I recently had the ‘pleasure’ of an unresponsive vm that had basically turned into a ZOMBIE !
It could not be restarted, edited, snapshot’d and was of course, unresponsive from an OS perspective (No RDP, ping or comms just totally off the air)
Any attempted operation from the vSphere client returned “Another task is already in progress”
Similar results from remote PowerCLI;
Active tasks pane from the vSphere client;
I wanted to see if anything looked unusual so logged onto the esxi host this guest was running on and tail’d the vmware.log from within the volume/folder the guest files live in.
Nothing that would explain what task was allegedly still running, and nothing really sinister to point to the root cause.
Not cool, but it was clear we were going to have to get brutal and force kill it.
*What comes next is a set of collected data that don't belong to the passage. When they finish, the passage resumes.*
Task: estimate the ML-r²SCAN result for Y2HfTi2N4 [Cm].
Answer: D(E_F) 0.342 per eV per atom

Task: estimate the ML-r²SCAN result for CuPd9In2 [R-3m].
Answer: D(E_F) 0.86 per eV per atom

Q: What does ML-r²SCAN give for La4Rh3Hf [Pmm2]?
A: The D(E_F) is 0.77 per eV per atom.

Q: What does ML-r2SCAN+rVV10 give for SnGe [Pm-3m]?
A: The D(E_F) is 0.550 per eV per atom.

Q: What does ML-r²SCAN give for Nb3AlC2 [P63/mmc]?
A: The D(E_F) is 0.236 per eV per atom.

Task: estimate the ML-r²SCAN result for SrPd3 [P63/mmc].
Answer: D(E_F) 0.72 per eV per atom

Task: estimate the ML-r²SCAN result for Al12Ga4Cu3Pd3 [C2/m].
Answer: D(E_F) 0.238 per eV per atom

Q: What does ML-r2SCAN+rVV10 give for Ni5Sb2 [C2/m]?
A: The D(E_F) is 0.668 per eV per atom.

Task: estimate the ML-r²SCAN result for MnCr3Zn4 [P-43m].
Answer: D(E_F) 0.295 per eV per atom

Task: estimate the ML-r²SCAN result for La5Ni6 [I4/mmm].
Answer: D(E_F) 0.79 per eV per atom

Task: estimate the ML-r²SCAN result for Pd6FSb [P4/mmm].
Answer: D(E_F) 0.479 per eV per atom

Q: What does ML-r²SCAN give for Mn8Zn3Co2Ge3 [Pmm2]?
A: The D(E_F) is 0.476 per eV per atom.

Q: What does ML-r²SCAN give for Fe2B8OsRu [Pbam]?
A: The D(E_F) is 0.189 per eV per atom.

Q: What does ML-r²SCAN give for Y2AuRu3Si4 [P-4m2]?
A: The D(E_F) is 0.428 per eV per atom.

Q: What does ML-r²SCAN give for Y2CrB6 [P6/mmm]?
A: The D(E_F) is 0.137 per eV per atom.

Task: estimate the ML-r²SCAN result for Y2Au3Zn [R-3m].
Answer: D(E_F) 0.569 per eV per atom

Task: estimate the ML-r²SCAN result for La4Zr4Fe3Ni4Rh3 [P-42m].
Answer: D(E_F) 0.668 per eV per atom

Task: estimate the ML-r²SCAN result for Sc3Cr3Co4B8 [Pmm2].
Answer: D(E_F) 0.390 per eV per atom

Q: What does ML-r²SCAN give for YAu3Al [I4mm]?
A: The D(E_F) is 0.429 per eV per atom.

Q: What does ML-r2SCAN+rVV10 give for BaCoTe3 [Pnma]?
A: The D(E_F) is 0.299 per eV per atom.

Q: What does ML-r²SCAN give for SrCu2Ga2 [P4/nmm]?
A: The D(E_F) is 0.464 per eV per atom.

Q: What does ML-r²SCAN give for NbZn2In2Ni5 [P4/mmm]?
A: The D(E_F) is 0.590 per eV per atom.

Task: estimate the ML-r²SCAN result for La2Rh4AlGa3 [P-4m2].
Answer: D(E_F) 0.490 per eV per atom

Q: What does ML-r²SCAN give for Mg2Zn2FeNi18Ru [P1]?
A: The D(E_F) is 0.708 per eV per atom.

Q: What does ML-r²SCAN give for HfPdIn2 [Cmcm]?
A: The D(E_F) is 0.369 per eV per atom.

Q: What does ML-r²SCAN give for Y6Au5Cu [Cmmm]?
A: The D(E_F) is 0.509 per eV per atom.

Task: estimate the ML-r²SCAN result for IrPtZnAl [Cmcm].
Answer: D(E_F) 0.241 per eV per atom

Task: estimate the ML-r²SCAN result for LaTa2CoSi3GeIr [I4mm].
Answer: D(E_F) 0.467 per eV per atom

Task: estimate the ML-r²SCAN result for MgZrPd2Ga2 [P-3m1].
Answer: D(E_F) 0.546 per eV per atom

Q: What does ML-r²SCAN give for Zn11Ga [I41/amd]?
A: The D(E_F) is 0.214 per eV per atom.

Task: estimate the ML-r²SCAN result for YNi3AgPt3 [C2/m].
Answer: D(E_F) 0.73 per eV per atom

Task: estimate the ML-r²SCAN result for Ni6Rh2Zn [C2/m].
Answer: D(E_F) 0.87 per eV per atom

In this case, we were fortunate that this guest was not particularly important.
The on-host esxcli tools are helpful in this type of scenario and basically allow you to use 3 levels of guest ‘kill’ types (could also be done from VMA)
1. soft (the most graceful and first option to try) 2. hard (immediate shutdown) 3. force (forced shutdown, power cut)
Begin by finding the World-ID for the affected guest using the esxcli vm process list command piped through grep to filter out all except the name of the guest and the next 2 lines to include the World-id
1 |
esxcli vm process list | grep -A 2 SHELLY-PC |
the ‘A’ operand in grep specifies the # of lines to include after the return of the search string. You can also use ‘B’ to return lines before the result, but that’s not necessary here.
So now we know the World-Id for our zombie guest is 36218516 so we’ll first attempt a soft kill using;
1 |
esxcli vm process kill --type=soft --wordld-id=36218516 |
This fails so let’s use the bigger hammer, the hard parameter.
1 |
esxcli vm process kill --type=hard --wordld-id=36218516 |
This fails too, so it’s time to break out the big guns, the force switch.
1 |
esxcli vm process kill --type=force --wordld-id=36218516 |
This works and the guest is now showing as shutdown.
Power it back on to verify;
Looks a bit happier ! but at this point, consider running FS level check tools (chckdsk or fschk etc). Any databases etc should also be verified for consistency also.
Unfortunately for this vm, it’s time was up and it was deleted anyway 🙁
While this will not show you the root cause, it allows you to get your vm back online quickly and the RCA investigation can begin in earnest.